Required work:
The answer must be every record below, reproduced exactly.

Provided material:

PbxFe1−xS (x = 0.75) (Fm-3m), random substitutional alloy / r2SCAN+rVV10 (remark: The cell didn't keep the structure that is given, since its atoms lie 0.40 Å (rms) from their sites and it was strained by 4%, so its values are those of a distorted form) / volume per atom: 24.5 Å3/atom
wurtzite zinc sulfide / r2SCAN meta-GGA / volume per atom: 19.6 Å3/atom [experiment: volume 19.81 Å³/atom (diffraction)]
Ag2Al2Te3Se (C2) / r2SCAN+rVV10 / volume per atom: 28.7 Å3/atom
NixCr1−xO (x = 0.75) (Fm-3m), random substitutional alloy / r2SCAN+U (remark: The cell didn't keep the structure that is given, since it was strained by 4%, so its values are those of a distorted form) / volume per atom: 9.6 Å3/atom
CdSnxGe1−xAs2 (x = 0.65) (I-42d), random substitutional alloy / r2SCAN+rVV10 / volume per atom: 26.9 Å3/atom
InxSb1−xP (x = 0.873) (F-43m), random substitutional alloy / r2SCAN+rVV10 / volume per atom: 25.7 Å3/atom
Bi2O2Te0.5Se0.5 (I4/mmm), random alloy / r2SCAN meta-GGA (remark: The cell didn't keep the structure that is given, since the atoms of one kind of site moved 0.09 Å together, so its values are those of a distorted form) / volume per atom: 19.8 Å3/atom
molybdenum trioxide (Cmcm) / r2SCAN+rVV10 / volume per atom: 12.3 Å3/atom [experiment: MoO3 (Pnma): volume 12.69 Å³/atom (diffraction)]
Fe0.25Mn0.75Pt (P4/mmm), random alloy / r2SCAN meta-GGA (remark: One of its two starts of the spins gave no result, and may have been far lower, so its energies are only upper limits) / volume per atom: 14.8 Å3/atom
LiNb3O8 (P21/c) / r2SCAN meta-GGA / volume per atom: 11.5 Å3/atom [experiment: volume 11.40 Å³/atom (diffraction)]
YxMg1−xB2 (x = 0.5) (P6/mmm), random substitutional alloy / r2SCAN meta-GGA / volume per atom: 11.0 Å3/atom
LaRu2As2 (I4/mmm) / r2SCAN meta-GGA / volume per atom: 19.1 Å3/atom
MgTixGe1−xO3 (x = 0.625) (R-3), random substitutional alloy / r2SCAN meta-GGA / volume per atom: 10.0 Å3/atom
Ga0.875Mo0.125P (F-43m), random alloy / r2SCAN meta-GGA / volume per atom: 20.4 Å3/atom
PbTe1−xSex (x = 0.743) (Fm-3m), random substitutional alloy / r2SCAN+rVV10 / volume per atom: 30.3 Å3/atom
tetragonal lutetium pyrogermanate / r2SCAN meta-GGA / volume per atom: 12.6 Å3/atom [experiment: volume 12.43 Å³/atom (diffraction)]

Answer space:
PbxFe1−xS (x = 0.75) (Fm-3m), random substitutional alloy / r2SCAN+rVV10 (remark: The cell didn't keep the structure that is given, since its atoms lie 0.40 Å (rms) from their sites and it was strained by 4%, so its values are those of a distorted form) / volume per atom: 24.5 Å3/atom
wurtzite zinc sulfide / r2SCAN meta-GGA / volume per atom: 19.6 Å3/atom [experiment: volume 19.81 Å³/atom (diffraction)]
Ag2Al2Te3Se (C2) / r2SCAN+rVV10 / volume per atom: 28.7 Å3/atom
NixCr1−xO (x = 0.75) (Fm-3m), random substitutional alloy / r2SCAN+U (remark: The cell didn't keep the structure that is given, since it was strained by 4%, so its values are those of a distorted form) / volume per atom: 9.6 Å3/atom
CdSnxGe1−xAs2 (x = 0.65) (I-42d), random substitutional alloy / r2SCAN+rVV10 / volume per atom: 26.9 Å3/atom
InxSb1−xP (x = 0.873) (F-43m), random substitutional alloy / r2SCAN+rVV10 / volume per atom: 25.7 Å3/atom
Bi2O2Te0.5Se0.5 (I4/mmm), random alloy / r2SCAN meta-GGA (remark: The cell didn't keep the structure that is given, since the atoms of one kind of site moved 0.09 Å together, so its values are those of a distorted form) / volume per atom: 19.8 Å3/atom
molybdenum trioxide (Cmcm) / r2SCAN+rVV10 / volume per atom: 12.3 Å3/atom [experiment: MoO3 (Pnma): volume 12.69 Å³/atom (diffraction)]
Fe0.25Mn0.75Pt (P4/mmm), random alloy / r2SCAN meta-GGA (remark: One of its two starts of the spins gave no result, and may have been far lower, so its energies are only upper limits) / volume per atom: 14.8 Å3/atom
LiNb3O8 (P21/c) / r2SCAN meta-GGA / volume per atom: 11.5 Å3/atom [experiment: volume 11.40 Å³/atom (diffraction)]
YxMg1−xB2 (x = 0.5) (P6/mmm), random substitutional alloy / r2SCAN meta-GGA / volume per atom: 11.0 Å3/atom
LaRu2As2 (I4/mmm) / r2SCAN meta-GGA / volume per atom: 19.1 Å3/atom
MgTixGe1−xO3 (x = 0.625) (R-3), random substitutional alloy / r2SCAN meta-GGA / volume per atom: 10.0 Å3/atom
Ga0.875Mo0.125P (F-43m), random alloy / r2SCAN meta-GGA / volume per atom: 20.4 Å3/atom
PbTe1−xSex (x = 0.743) (Fm-3m), random substitutional alloy / r2SCAN+rVV10 / volume per atom: 30.3 Å3/atom
tetragonal lutetium pyrogermanate / r2SCAN meta-GGA / volume per atom: 12.6 Å3/atom [experiment: volume 12.43 Å³/atom (diffraction)]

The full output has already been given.